Log aggregation backend. Receives log entries from Alloy, indexes them, and stores them on disk. Configuration uses Loki’s default local-config.yaml.

Alloy

Grafana’s unified observability collector (replaces Promtail). Watches the logs/ directory and ships entries to Loki.

Alloy is configured in alloy-config.alloy with four source targets:

Job Label	Source	Files
`django`	`logs/django.log`	Django server logs
`celery`	`logs/celery.log`	Celery framework logs
`tasks`	`logs/tasks.log`	Task execution logs
`workers`	`logs/worker_*.log`	Per-worker logs (glob pattern)

Alloy’s JSON processing pipeline extracts level, logger, message, and timestamp from each JSON entry and adds them as Loki labels for efficient querying.

Grafana (port 3000)

Web UI for log search and visualization. Anonymous login is enabled for local development (with admin role), so no credentials are needed.

Loki is auto-provisioned as the default datasource via grafana/provisioning/datasources/loki.yml.

Querying Logs

In Grafana, navigate to Explore and select the Loki datasource. LogQL query examples:

# All Django logs
{job="django"}

# Celery errors only
{job="celery"} | json | level="ERROR"

# Search for text in task logs
{job="tasks"} |= "image generation"

# Filter by logger name
{job="tasks"} | json | logger="cw.lib.models"

# All errors across all jobs
{level="ERROR"}

# Worker logs
{job="workers"}

Local Log Analysis

For quick analysis without Grafana, use jq to parse JSON logs directly:

# Stream task logs
tail -f logs/tasks.log

# Filter errors
cat logs/tasks.log | jq 'select(.levelname == "ERROR")'

# Filter by logger
cat logs/tasks.log | jq 'select(.name == "cw.lib.models")'

# Search message text
cat logs/tasks.log | jq 'select(.message | contains("LoRA"))'

Flower Task Monitor

Flower runs on port 5555 and provides real-time visibility into Celery task execution:

Active tasks — currently executing tasks with worker assignment
Completed tasks — recent results with timing and status
Queued tasks — tasks waiting in the broker
Worker status — worker heartbeat, active task count, resource usage

Access Flower at http://localhost:5555 when the application is running.

Debugging a Failed Job

When a DiffusionJob or adaptation fails, follow this sequence:

Check the job status in the Django admin. The detail page shows the current status and, for adaptations, the evaluation_history and error_message fields.
Check Flower for the task result. Find the task by its ID (shown on the job detail page) to see the exception traceback and timing.
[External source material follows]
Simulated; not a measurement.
{"material": "amorphous La₂Sr₂O₅ on monolayer MoS₂", "family": "amorphous insulators on monolayer channels", "design": {"channel": "MoS2", "host": "La", "guest": "Sr", "share": 0.5, "nitrogen": 0}, "what": "one periodic stack of amorphous La₂Sr₂O₅ and monolayer MoS₂, with two interfaces", "formula": "La24Mo12Sr24H8O64S24", "method": "A stack is periodic, with one perfect trigonal prismatic sheet of 12 formula units between the two faces of a film of the insulator. The film was melted and quenched alone by the learned potential PET-MAD, with every mass set to 25 u, and four hydrogens on each face, which extra anions balance (two H₂O in an oxide). Restraints kept it within 21 Å, the anions apart, and each hydrogen on an anion near its face. That potential, with D3's dispersion, laid the sheet on the film and set the stack's height. Then r²SCAN+rVV10 relaxed its atoms for up to about eight steps at Γ, and r²SCAN at one other k-point lined up the sheet and the film's middle by the potentials at their atoms. The insulator's edges are medians over 6 cells of the glass alone, which PET-MAD quenched and r²SCAN relaxed. They are from PBE0 with 1/ε∞ of exact exchange, in one snapshot of PET-MAD's zero-point and 300 K vibrations. The sheet is cut from the 2H crystal, as r²SCAN+rVV10 relaxes that. Its edges are the free sheet's in HSE06, each moved as spin–orbit coupling moves r²SCAN's. The code is our DFT code, but for the crystal, the spin–orbit shifts and the glass's ε∞, which are VASP's.", "check_against_measurements": {"summary": "This method failed its check, against 20 barriers for holes by photoemission on MoS₂ and WS₂ of one or more layers. A change of insulator was 1.31 eV off (root mean square), where 0.5 was allowed and predicting no change gives 1.28. The values were 1.0 eV off, and the worst, one each of TiO₂ and ZnO, 2.5 eV. Three changes of channel on silica were 0.95 eV off, against 0.57. Six conduction edges by internal photoemission were from 0.4 eV too low to 1.4 eV too high. These figures are from before hydrogen was tethered to the anions in the melt. The channel's gap, which the barrier for electrons subtracts, is unchecked, as are the density, the permittivity and the bonds.", "properties": {}}, "caveats": ["The barriers rest on the dipoles of the film's faces, which the potential and the assumed amount of hydrogen set, and the standard errors leave that out. The potential feels no long-range field, and nothing keeps a film unpolarised. So a stack's barriers are for the film's middle, between faces whose own can differ by 2 eV. An insulator that is grown on a sheet may meet it quite differently, and its screening of the sheet's gap isn't included.", "A stack has a gap if r²SCAN gives it over 0.3 eV at its one k-point. The others are averaged in, and the mean is unsound if they are the majority.", "By our own rule, a cell is partly crystallised if its cations' strongest Bragg peak is over half a perfect crystal's. Glassy ones have 0.15 to 0.4 of it, and some lie between.", "The hybrid's gaps of these glasses can miss those of real films by about 2 eV either way. Silica's is 9.9 eV against a measured 8.9 (Afanas'ev and Stesmans, 2000).", "The quick quench leaves defects in some films, such as molecules of water, or silicon with under four anions."], "this_stack": {"electron_barrier_ev": null, "hole_barrier_ev": null, "r2scan_gap_at_one_k_point_ev": 0.089}, "mean_of_all_stacks": {"electron_barrier_ev": null, "hole_barrier_ev": null, "percent_with_a_gap": 12.5}, "partly_crystallised": false, "strongest_bragg_peak_of_the_cations": 0.343, "closest_pair_across_without_hydrogen": {"atoms": "S–O", "angstrom": 2.87}, "hydrogens_on_no_anion": 0, "oxygens_with_two_or_more_hydrogens": 0, "quench_ps": 14.7, "structure_from_learned_potential": {"lattice_angstrom": [[11.0, 0.0, 0.0], [-5.5, 9.526, 0.0], [0.0, 0.0, 26.653]], "sites_fractional": [["Mo", 0.1793, 0.6564, 0.0613], ["S", 0.8463, 0.3215, 0.0042], ["S", 0.8458, 0.3231, 0.1206], ["Mo", 0.3451, 0.9873, 0.0595], ["S", 0.0128, 0.6543, 0.0017], ["S", 0.0129, 0.6587, 0.1192], ["Mo", 0.1812, 0.155, 0.0609], ["S", 0.8445, 0.8232, 0.0018], ["S", 0.8481, 0.8236, 0.1192], ["Mo", 0.3481, 0.4882, 0.0625], ["S", 0.0129, 0.1567, 0.0044], ["S", 0.0129, 0.1543, 0.1198], ["Mo", 0.5143, 0.8235, 0.0609], ["S", 0.182, 0.4886, 0.0055], ["S", 0.1803, 0.4903, 0.1205], ["Mo", 0.5133, 0.3229, 0.0616], ["S", 0.1794, 0.9888, 0.0012], ["S", 0.1791, 0.9847, 0.1168], ["Mo", 0.6814, 0.6583, 0.0609], ["S", 0.3482, 0.3233, 0.0031], ["S", 0.3464, 0.3204, 0.1204], ["Mo", 0.8449, 0.9877, 0.0613], ["S", 0.5124, 0.6545, 0.0031], ["S", 0.515, 0.6573, 0.1196], ["Mo", 0.6795, 0.1541, 0.0619], ["S", 0.3462, 0.8205, 0.0021], ["S", 0.3468, 0.8249, 0.1182], ["Mo", 0.8467, 0.49, 0.0616], ["S", 0.5137, 0.1558, 0.0036], ["S", 0.5094, 0.1522, 0.1186], ["Mo", 0.0113, 0.8216, 0.0594], ["S", 0.6804, 0.4907, 0.0029], ["S", 0.6808, 0.4929, 0.1193], ["Mo", 0.0129, 0.3225, 0.0627], ["S", 0.6808, 0.9899, 0.0025], ["S", 0.68, 0.9886, 0.1201], ["La", 0.9212, 0.887, 0.6929], ["La", 0.1245, 0.4491, 0.256], ["O", 0.1585, 0.4804, 0.3421], ["Sr", 0.1915, 0.4732, 0.7083], ["O", 0.6646, 0.0971, 0.6458], ["O", 0.1482, 0.0611, 0.2215], ["O", 0.1816, 0.4913, 0.5074], ["O", 0.0444, 0.7672, 0.6525], ["O", 0.6139, 0.3576, 0.7577], ["O", 0.7634, 0.7284, 0.272], ["O", 0.0562, 0.8988, 0.7668], ["La", 0.8441, 0.4581, 0.892], ["O", 0.7463, 0.9069, 0.7521], ["Sr", 0.5617, 0.1695, 0.812], ["La", 0.2201, 0.5889, 0.4284], ["O", 0.1147, 0.0864, 0.5738], ["O", 0.34, 0.4358, 0.2555], ["O", 0.4387, 0.1291, 0.5836], ["O", 0.5028, 0.7463, 0.5555], ["Sr", 0.2862, 0.0471, 0.3488], ["La", 0.8951, 0.5273, 0.7619], ["La", 0.2145, 0.9364, 0.5984], ["O", 0.9127, 0.3727, 0.7034], ["O", 0.9254, 0.2226, 0.2739], ["O", 0.897, 0.6384, 0.843], ["O", 0.5872, 0.13, 0.4911], ["La", 0.5386, 0.6686, 0.2497], ["O", 0.7337, 0.0306, 0.8473], ["O", 0.2692, 0.8212, 0.3883], ["Sr", 0.3951, 0.2455, 0.2429], ["Sr", 0.8344, 0.8163, 0.8221], ["Sr", 0.2331, 0.8455, 0.7191], ["Sr", 0.1618, 0.8941, 0.8512], ["O", 0.473, 0.2976, 0.3333], ["Sr", 0.9125, 0.2302, 0.6281], ["La", 0.3548, 0.951, 0.4633], ["O", 0.0368, 0.4336, 0.9022], ["Sr", 0.0126, 0.9844, 0.4167], ["Sr", 0.9287, 0.323, 0.5024], ["O", 0.8321, 0.342, 0.8196], ["O", 0.8258, 0.3989, 0.5676], ["O", 0.4261, 0.4215, 0.5502], ["Sr", 0.7275, 0.71, 0.3653], ["O", 0.5956, 0.416, 0.6356], ["La", 0.2866, 0.2799, 0.6244], ["Sr", 0.9524, 0.2541, 0.3686], ["O", 0.1705, 0.413, 0.6208], ["O", 0.2185, 0.7995, 0.5279], ["O", 0.2625, 0.0749, 0.6783], ["O", 0.6187, 0.9252, 0.2623], ["O", 0.3283, 0.7871, 0.8686], ["La", 0.5728, 0.8805, 0.6859], ["Sr", 0.8955, 0.6348, 0.4815], ["La", 0.5901, 0.3355, 0.54], ["O", 0.7893, 0.6447, 0.7127], ["La", 0.3358, 0.3966, 0.3478], ["O", 0.1311, 0.1585, 0.3403], ["La", 0.1985, 0.1525, 0.7581], ["O", 0.0766, 0.2685, 0.7989], ["Sr", 0.6653, 0.3386, 0.3949], ["O", 0.8232, 0.957, 0.3596], ["O", 0.9641, 0.4723, 0.4305], ["Sr", 0.49, 0.8624, 0.348], ["O", 0.6, 0.2907, 0.8958], ["O", 0.4853, 0.5849, 0.8144], ["La", 0.6894, 0.186, 0.2845], ["O", 0.3607, 0.8449, 0.6338], ["La", 0.268, 0.6317, 0.5757], ["Sr", 0.5854, 0.6254, 0.6109], ["O", 0.0598, 0.6161, 0.2511], ["Sr", 0.2214, 0.5257, 0.8379], ["O", 0.0871, 0.8743, 0.2988], ["La", 0.5379, 0.6284, 0.4832], ["O", 0.4773, 0.7928, 0.443], ["O", 0.2368, 0.3526, 0.8951], ["Sr", 0.8225, 0.5564, 0.2444], ["O", 0.3407, 0.7104, 0.2295], ["O", 0.8089, 0.6756, 0.5689], ["Sr", 0.2252, 0.2722, 0.4893], ["La", 0.8709, 0.9217, 0.5536], ["O", 0.9318, 0.7392, 0.404], ["La", 0.026, 0.1848, 0.8849], ["O", 0.4578, 0.6402, 0.685], ["Sr", 0.4381, 0.3739, 0.8669], ["O", 0.4888, 0.9734, 0.7506], ["O", 0.6576, 0.1183, 0.3692], ["O", 0.3299, 0.1402, 0.8232], ["O", 0.1472, 0.6239, 0.7657], ["La", 0.57, 0.0031, 0.569], ["La", 0.8663, 0.1754, 0.7594], ["La", 0.8469, 0.5492, 0.6315], ["O", 0.8045, 0.4163, 0.3174], ["O", 0.0101, 0.9815, 0.8728], ["La", 0.2068, 0.8568, 0.2351], ["O", 0.6401, 0.3222, 0.2202], ["O", 0.4977, 0.6479, 0.3315], ["O", 0.759, 0.8758, 0.6333], ["Sr", 0.0274, 0.6459, 0.3481], ["O", 0.9857, 0.1755, 0.4517], ["O", 0.4067, 0.0237, 0.2727], ["O", 0.3265, 0.3494, 0.7099], ["Sr", 0.7172, 0.0063, 0.4451], ["La", 0.5497, 0.5211, 0.7362], ["La", 0.9496, 0.9981, 0.285], ["O", 0.8, 0.0839, 0.5476], ["O", 0.0004, 0.1389, 0.7006], ["O", 0.2654, 0.0889, 0.444], ["Sr", 0.5248, 0.8266, 0.8114], ["O", 0.3514, 0.4711, 0.4309], ["Sr", 0.529, 0.1962, 0.6792], ["O", 0.7738, 0.8248, 0.4758], ["O", 0.6457, 0.4788, 0.4663], ["H", 0.1302, 0.0866, 0.189], ["H", 0.6391, 0.2935, 0.1861], ["H", 0.5406, 0.9169, 0.2427], ["H", 0.3376, 0.7079, 0.1934], ["H", 0.713, 0.0569, 0.8793], ["H", 0.3473, 0.7926, 0.9041], ["H", 0.0951, 0.4557, 0.9317], ["H", 0.562, 0.2381, 0.9265]]}, "structure_after_r2scan": {"lattice_angstrom": [[11.0, 0.0, 0.0], [-5.5, 9.526, 0.0], [0.0, 0.0, 26.653]], "sites_fractional": [["Mo", 0.2456, 0.6689, 0.0585], ["S", 0.9092, 0.3333, 0.0009], ["S", 0.9122, 0.336, 0.1182], ["Mo", 0.4107, 0.0011, 0.0577], ["S", 0.0778, 0.6687, 0.9999], ["S", 0.0794, 0.67, 0.1172], ["Mo", 0.2451, 0.1691, 0.0583], ["S", 0.9106, 0.8352, 0.0002], ["S", 0.9122, 0.8352, 0.1182], ["Mo", 0.4108, 0.5016, 0.0593], ["S", 0.0775, 0.1684, 0.0007], ["S", 0.0788, 0.1708, 0.1165], ["Mo", 0.5781, 0.8356, 0.0587], ["S", 0.2465, 0.5025, 0.0005], ["S", 0.2443, 0.5024, 0.1176], ["Mo", 0.5777, 0.3351, 0.0594], ["S", 0.2436, 0.0018, 0.9992], ["S", 0.2461, 0.0021, 0.1166], ["Mo", 0.7458, 0.6699, 0.0595], ["S", 0.4115, 0.3362, 0.0002], ["S", 0.4105, 0.3342, 0.1177], ["Mo", 0.9112, 0.0009, 0.0595], ["S", 0.5781, 0.6681, 0.0006], ["S", 0.578, 0.6693, 0.1178], ["Mo", 0.7455, 0.1679, 0.0598], ["S", 0.412, 0.8347, 0.9995], ["S", 0.412, 0.837, 0.1166], ["Mo", 0.9121, 0.5021, 0.0592], ["S", 0.5797, 0.1687, 0.0008], ["S", 0.5764, 0.1653, 0.1168], ["Mo", 0.0774, 0.8357, 0.0586], ["S", 0.7447, 0.503, 0.0013], ["S", 0.7459, 0.5029, 0.1178], ["Mo", 0.0786, 0.3371, 0.0585], ["S", 0.7461, 0.0026, 0.0005], ["S", 0.7445, 0.0006, 0.1181], ["La", 0.9216, 0.8863, 0.6892], ["La", 0.0858, 0.4323, 0.2568], ["O", 0.1258, 0.4668, 0.341], ["Sr", 0.1784, 0.4679, 0.7052], ["O", 0.6462, 0.1, 0.6464], ["O", 0.1111, 0.0374, 0.2169], ["O", 0.1841, 0.4954, 0.5069], ["O", 0.0344, 0.7431, 0.6601], ["O", 0.6044, 0.3609, 0.7558], ["O", 0.7281, 0.7268, 0.274], ["O", 0.0513, 0.9012, 0.7683], ["La", 0.8578, 0.4627, 0.8891], ["O", 0.7308, 0.9157, 0.7575], ["Sr", 0.5522, 0.1812, 0.8136], ["La", 0.2051, 0.5845, 0.4276], ["O", 0.0842, 0.0746, 0.5789], ["O", 0.3068, 0.4241, 0.2519], ["O", 0.4043, 0.1243, 0.5851], ["O", 0.5033, 0.7523, 0.557], ["Sr", 0.2555, 0.0328, 0.349], ["La", 0.8889, 0.5312, 0.7576], ["La", 0.1871, 0.9187, 0.6004], ["O", 0.9009, 0.3655, 0.7028], ["O", 0.8897, 0.2077, 0.2735], ["O", 0.9088, 0.6426, 0.8428], ["O", 0.5565, 0.1233, 0.4901], ["La", 0.5029, 0.6625, 0.2491], ["O", 0.723, 0.051, 0.8576], ["O", 0.2407, 0.8118, 0.3889], ["Sr", 0.3572, 0.2299, 0.2435], ["Sr", 0.8286, 0.8033, 0.8142], ["Sr", 0.2285, 0.8449, 0.7216], ["Sr", 0.1514, 0.8958, 0.8517], ["O", 0.4443, 0.2846, 0.3314], ["Sr", 0.895, 0.2, 0.6314], ["La", 0.3286, 0.943, 0.4645], ["O", 0.0652, 0.4693, 0.9111], ["Sr", 0.9823, 0.9756, 0.4171], ["Sr", 0.9276, 0.3279, 0.5062], ["O", 0.8323, 0.348, 0.8182], ["O", 0.8147, 0.4278, 0.554], ["O", 0.4097, 0.4237, 0.5524], ["Sr", 0.688, 0.7062, 0.3697], ["O", 0.5995, 0.418, 0.6324], ["La", 0.2667, 0.2691, 0.6228], ["Sr", 0.9183, 0.2496, 0.3702], ["O", 0.1435, 0.4006, 0.6186], ["O", 0.209, 0.7915, 0.5309], ["O", 0.2318, 0.0585, 0.679], ["O", 0.5777, 0.9164, 0.2614], ["O", 0.3133, 0.7901, 0.8674], ["La", 0.5633, 0.8825, 0.6881], ["Sr", 0.8721, 0.6259, 0.4849], ["La", 0.5665, 0.3264, 0.5393], ["O", 0.7772, 0.6619, 0.7224], ["La", 0.3045, 0.384, 0.3457], ["O", 0.103, 0.1435, 0.3384], ["La", 0.1877, 0.1524, 0.7585], ["O", 0.0692, 0.2638, 0.8051], ["Sr", 0.6273, 0.3265, 0.3974], ["O", 0.7927, 0.9539, 0.3611], ["O", 0.9517, 0.4712, 0.4321], ["Sr", 0.463, 0.8559, 0.3497], ["O", 0.6014, 0.3258, 0.8959], ["O", 0.4619, 0.5821, 0.8166], ["La", 0.6529, 0.1755, 0.2858], ["O", 0.35, 0.8451, 0.6347], ["La", 0.2642, 0.6264, 0.5782], ["Sr", 0.5848, 0.6284, 0.6127], ["O", 0.0174, 0.5968, 0.2458], ["Sr", 0.2087, 0.5327, 0.8342], ["O", 0.0538, 0.8551, 0.2995], ["La", 0.5126, 0.6206, 0.4845], ["O", 0.4585, 0.7873, 0.4411], ["O", 0.2121, 0.3457, 0.9104], ["Sr", 0.7846, 0.5473, 0.2543], ["O", 0.3055, 0.704, 0.2246], ["O", 0.8272, 0.7039, 0.5767], ["Sr", 0.2091, 0.2689, 0.4878], ["La", 0.8491, 0.9239, 0.5519], ["O", 0.8967, 0.7254, 0.4031], ["La", 0.999, 0.1669, 0.8849], ["O", 0.4444, 0.6385, 0.682], ["Sr", 0.4127, 0.3747, 0.8701], ["O", 0.4837, 0.9812, 0.7543], ["O", 0.6219, 0.1098, 0.3692], ["O", 0.318, 0.1472, 0.8286], ["O", 0.1375, 0.6175, 0.7637], ["La", 0.5455, 0.9977, 0.5709], ["La", 0.8545, 0.1759, 0.7606], ["La", 0.8432, 0.5378, 0.6283], ["O", 0.7779, 0.4019, 0.3221], ["O", 0.9842, 0.9675, 0.8762], ["La", 0.1689, 0.8411, 0.2348], ["O", 0.6051, 0.3228, 0.2208], ["O", 0.4617, 0.6387, 0.3299], ["O", 0.7531, 0.8932, 0.6363], ["Sr", 0.9999, 0.6331, 0.3511], ["O", 0.9662, 0.1717, 0.452], ["O", 0.3719, 0.0127, 0.2706], ["O", 0.3194, 0.3459, 0.7076], ["Sr", 0.6914, 0.005, 0.4476], ["La", 0.5344, 0.5234, 0.7385], ["La", 0.915, 0.9881, 0.2867], ["O", 0.7786, 0.0894, 0.5473], ["O", 0.9945, 0.1384, 0.7045], ["O", 0.2342, 0.0776, 0.4442], ["Sr", 0.5265, 0.8411, 0.8165], ["O", 0.3345, 0.4606, 0.4277], ["Sr", 0.5103, 0.1966, 0.6796], ["O", 0.7521, 0.8183, 0.4736], ["O", 0.6223, 0.477, 0.4682], ["H", 0.09, 0.0751, 0.1877], ["H", 0.6134, 0.2944, 0.1874], ["H", 0.4964, 0.911, 0.2446], ["H", 0.2717, 0.6638, 0.1918], ["H", 0.6951, 0.0678, 0.8901], ["H", 0.3181, 0.7781, 0.9031], ["H", 0.1278, 0.4278, 0.9188], ["H", 0.5622, 0.264, 0.9244]]}, "definitions": "The barrier for holes is the channel's valence edge less the insulator's, and that for electrons is the insulator's conduction edge less the channel's. By our own rule, the glass's valence edge passes over one filled level for every 20 anions, which in oxides usually puts it 0.2 to 0.7 eV under the highest, and with nitrogen can put it further. Its conduction edge passes over up to as many empty levels that are spread over fewer than ten atoms.", "notes_on_the_results": {"why_null": "Most of this design's stacks have no gap, so charge can cross their interfaces and pin the line-up. The mean barriers are left null, as are those of each stack with no gap."}, "run_times": ["r²SCAN and HSE06 on the channel in our DFT code, 2 runs (3 to 12 atoms): 8 to 30 s each on 16 vCPUs (AMD EPYC, Intel Xeon).", "melt, quench and vibrations of the glass with PET-MAD, 6 runs (99 atoms): 923 to 1,396 s each on 4 vCPUs (AMD EPYC, Intel Xeon).", "r²SCAN relaxation of the glass in our DFT code, 6 runs (99 atoms): 155 to 805 s each on 16 vCPUs (AMD EPYC, Intel Xeon).", "levels of the glass in our DFT code, once with HSE06 and twice with dielectric-dependent PBE0, 6 runs (99 atoms): 366 to 593 s each on 16 vCPUs (AMD EPYC).", "melt and quench of the film with PET-MAD, 16 runs (120 atoms): 720 to 1,402 s each on 4 vCPUs (AMD EPYC, Intel Xeon).", "relaxation of the sheet on the film with PET-MAD and D3, 16 runs (156 atoms): 242 to 757 s each on 4 vCPUs (AMD EPYC, Intel Xeon).", "r²SCAN+rVV10 relaxation of the stack in our DFT code, 16 runs (156 atoms): 91 to 302 s each on 16 vCPUs (AMD EPYC)."]}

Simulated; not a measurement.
{"formula": "Cs5FeO4", "space_group": "P2_1/c", "property": "surface energy and band edges", "of": {"face": "(1 0 0)", "termination": "Cs, with O at 1.27 Å and Cs at 1.51 Å beneath it as cut"}, "method": {"name": "r²SCAN+U+rVV10 (U = 2.5 eV on Fe) on a slab, with HSE06 for the band edges that are marked so", "program": "dft", "known_error": "Magnets with a gap are untested, and on ten faces of other crystals ionisation energies were on average 0.8 eV too low in r²SCAN and 0.4 eV off in HSE06, and up to 1.7 and 1.1 too low. No slab in those tests had a U."}, "notes": ["The slab was started in the crystal's magnetic order, and no other was tried at the face.", "The moments are sizes, for each element's outermost atoms, however deep those lie. Each is within a sphere whose radius is about 0.4 of its atom's shortest bond, so a change in that bond at the face changes the value by that alone.", "The cut isn't flat, but goes round some atoms.", "The cut breaks 17.6 Cs–O (2.88 to 3.57 Å) bonds per nm², for the two new faces together.", "With a U, the d or f electrons at a face may have several states, and no other was sought.", "The slab is bare and stoichiometric. A learned potential (PET-OMat) chose its cut and starting positions, from which r²SCAN+U+rVV10 relaxed it, with its middle held. A reconstruction may have been missed.", "The remaining notes are on the crystal's structure and ground state.", "In our tests on oxides, the gap in r²SCAN with a U missed measured ones by 0.5 eV on average, and was about as often too wide as too narrow.", "r²SCAN+U+rVV10 can choose the wrong magnetic order, or give one to a crystal that really has none."], "caution": "Some of these results are doubtful; see the notes after them.", "values": {"surface_energy_J_per_m2": 0.3, "ionisation_energy_eV": 1.38, "electron_affinity_eV": -0.75, "ionisation_energy_hse06_eV": 1.91, "electron_affinity_hse06_eV": -1.06, "tensile_surface_stress_averaged_over_directions_N_per_m": 0.4, "outer_atoms_move_out_from_slab_middle_A": {"Cs": -0.21}, "moment_within_spheres_of_topmost_atoms_μB": {"Fe": 3.7}, "their_moment_within_spheres_in_the_crystal_μB": {"Fe": 3.69}}, "structure": {"cell": {"a": 11.309, "b": 12.618, "c": 7.189, "beta": 99.65}, "sites": [["Cs", "4e", 0.0037, 0.1399, 0.4234], ["Cs", "4e", 0.1319, 0.0721, 0.9507], ["Cs", "4e", 0.2667, 0.7014, 0.5033], ["Cs", "4e", 0.3525, 0.175, 0.6766], ["Cs", "4e", 0.4955, 0.5762, 0.2475], ["Fe", "4e", 0.2465, 0.5327, 0.8921], ["O", "4e", 0.1102, 0.5975, 0.7453], ["O", "4e", 0.2299, 0.5358, 0.1517], ["O", "4e", 0.258, 0.1135, 0.3215], ["O", "4e", 0.3901, 0.6065, 0.8586]], "relaxed_in": "r²SCAN+U+rVV10 (U = 2.5 eV on Fe)", "starting_structure": "a calculated one from the Materials Project", "slab": {"atoms": 80, "thickness_A": 22.3, "surface_cell": {"a": 7.19, "b": 12.62, "gamma": 90.0}}}, "ground_state": {"method": "r²SCAN+U+rVV10", "program": "dft", "energy_above_hull_meV_per_atom": 0, "magnetic_order": "ferrimagnetic", "kind_of_order_is_decided_in_this_method": false}, "notes_on_the_results": {"notes": ["The ionisation energy lies outside the usual range, so it may be wrong.", "The slab's lowest empty level lies 1.3 eV below the crystal's conduction band. It isn't counted as a state of the face, since it is bound by under 0.7 eV, if at all, and so probably spreads into the vacuum.", "The remaining notes are on the crystal's structure and ground state.", "The magnetic order is undecided, since the lowest states are too close to rank with confidence.", "The gap depends on the order: in r²SCAN+U+rVV10 and on the same k-points, another state, with opposed spins and no net moment, has a gap that is 0.06 eV wider."]}, "run_times": {"this_property": ["The learned potential PET-OMat, first guess at the structure, which DFT may not use (40 atoms): 9 s on 4 vCPUs (Intel Xeon).", "The learned potential PET-OMat, screening and relaxations of candidate slabs, 4 runs: from 2.1 min (at most 96 atoms, 1 face) to 12 min (at most 200 atoms, 7 faces) on 16 vCPUs (AMD EPYC), summing to 25 min.", "r²SCAN+U+rVV10 relaxation in a fixed cell, 5 runs (spin-polarised, cell with vacuum): from 71 s (40 atoms, 6 k-points, 6 steps) to 3.3 min (80 atoms, 6 k-points, 6 steps) on 16 vCPUs (AMD EPYC), summing to 11 min.", "r²SCAN+U+rVV10 relaxation in a fixed cell (120 atoms, 8 k-points, spin-polarised, cell with vacuum, 10 steps): 12 min on 32 vCPUs (Intel Xeon).", "r²SCAN+U+rVV10 single point, 12 runs (spin-polarised): from 28 s (40 atoms, 18 k-points) to 6.0 min (120 atoms, 8 k-points, cell with vacuum) on 16 vCPUs, summing to 20 min.", "r²SCAN+U+rVV10 single point with band energies, 4 runs (spin-polarised): from 29 s (40 atoms, 12 k-points, bands at 1 k-point) to 13 min (120 atoms, 8 k-points, bands at 17 k-points, cell with vacuum) on 16 vCPUs (AMD EPYC), summing to 25 min.", "HSE06 single point with band energies (40 atoms, 6 k-points, bands at 3 k-points, spin-polarised): 5.6 min on 32 vCPUs (Intel Xeon).", "HSE06 single point, 2 runs (40 atoms, spin-polarised, cell with vacuum): 1.9 min (4 k-points) and 4.4 min (6 k-points) on 16 vCPUs (AMD EPYC).", "Together these used 33 vCPU-hours.", "These runs were for 3 cuts of its faces together."]}}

Search task logs for the job ID:

cat logs/tasks.log | jq 'select(.message | contains("JOB_ID"))'

Or in Grafana:

{job="tasks"} |= "JOB_ID"

Check model loading — if the error is a model load failure, filter for the model logger:

cat logs/tasks.log | jq 'select(.name == "cw.lib.models" and .levelname == "ERROR")'

Check for OOM errors — out-of-memory errors during generation typically appear as CUDA or MPS errors in the task logs. The warm cache (see Diffusion Models) ensures only one model is loaded at a time, but large models can still exceed available VRAM.
For adaptation failures — check the VideoAdUnit’s evaluation_history to see which gate failed and how many revisions were attempted. The pipeline_metadata field records the final model ID and revision counts.